My results from several hours of Googling: 1. Huge amount of research on chess ratings. scholar.google.com "chess" "Elo" 2. Elo model was invented by Zermelo 1928 and Bradley&Terry 1952, rediscovered by Ford 1957. Bradley, Ralph A. and Terry, Milton E. (1952). The rank analysis of incomplete block designs. I. The method of paired comparisons. Biometrika, 39, 324-45. Elo, Arpad E. (1978). The rating of chessplayers, past and present. Arco Publishing: New York. https://en.wikipedia.org/wiki/Elo_rating_system Ford, Lester R. Jr. (1957). Solution of a ranking problem from binary comparisons. American Mathematical Monthly, 64(8), 28-33. As best I can tell, the Elo model is based on the "logistic" distribution rather than the Gaussian distribution.

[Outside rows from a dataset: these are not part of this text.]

Surrogate-model predictions

orthorhombic CsS(101)/tetragonal ZnSnAs2(110) interface; estimated r2SCAN+rVV10; work of separation: 0.42 J/m2
tetragonal SrGa4(112)/tetragonal PdS(001) interface; estimated r2SCAN+rVV10 (remark: this method failed a lab check: work of separation); work of separation: 2.15 J/m2
cubic AcH2(111)/orthorhombic HfSi2(001) interface; estimated r2SCAN+rVV10; work of separation: 1.58 J/m2
body-centered tetragonal In(001)/matlockite-type PbBrF(001) interface; estimated r2SCAN+rVV10 (remark: this method failed a lab check: work of separation); work of separation: 0.25 J/m2
hexagonal Hf3Al3C5(0001)/hexagonal HfB2(10-11) interface; estimated r2SCAN+rVV10; work of separation: 3.07 J/m2
fcc Cu(111)/rhombohedral Sr3P2O8(01-12) interface; estimated r2SCAN+rVV10 (remark: this method failed a lab check: work of separation); work of separation: 0.73 J/m2
tetragonal Zr2Si(211)/trirutile ZnSb2O6(100) interface; estimated r2SCAN+rVV10 (remark: this method failed a lab check: work of separation); work of separation: 4.25 J/m2
Fm-3m Au(110) on Fd-3m LaRu2(110); estimated r2SCAN+rVV10; work of separation: 3.09 J/m2
rhombohedral PrAlO3(01-12)/tetragonal WO3(001) interface; estimated r2SCAN+rVV10; work of separation: 1.84 J/m2
P42/mmc PtS(101) on R-3c IrF3(01-12); estimated r2SCAN+rVV10; work of separation: 0.73 J/m2
Ta(110) on ReO3(110) (rhenium trioxide structure); estimated r2SCAN+rVV10 (remark: this method has passed no lab check, and failed one on pairs that react); work of separation: 3.65 J/m2
Pnma Ir2Si(100) on P-3m1 PtSe2(0001); estimated r2SCAN+rVV10; work of separation: 1.72 J/m2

They look very similar, but the logistic has slightly fatter tails. sech((x-mu)/(2s))^2/(4s) Just remember "sech-mate" ;-) Its cdf is the hyperbolic tangent function! https://en.wikipedia.org/wiki/Logistic_distribution The best discussion of ZermElo I was able to find is: "Introductory note to 1928" Mark E. Glickman 10 pages "Zermelos 1928 paper on measuring participants playing strengths in chess tournaments is a remarkable work in the history of paired comparison modeling." http://www.glicko.net/research/preface-z28.pdf At 05:23 AM 9/5/2014, Henry Baker wrote:
I found this (somewhat old) picture of the distribution of chess ratings:
http://zwim.free.fr/ics/rating_distribution.gif
It isn't exactly Gaussian, but it seems to have Gaussian qualities.
1. Has anyone done research on the distribution of chess ratings?
2. What is the _interpretation_ of chess ratings? I.e., if A has chess rating Ar and B has chess rating Br, what is the probability that A beats B?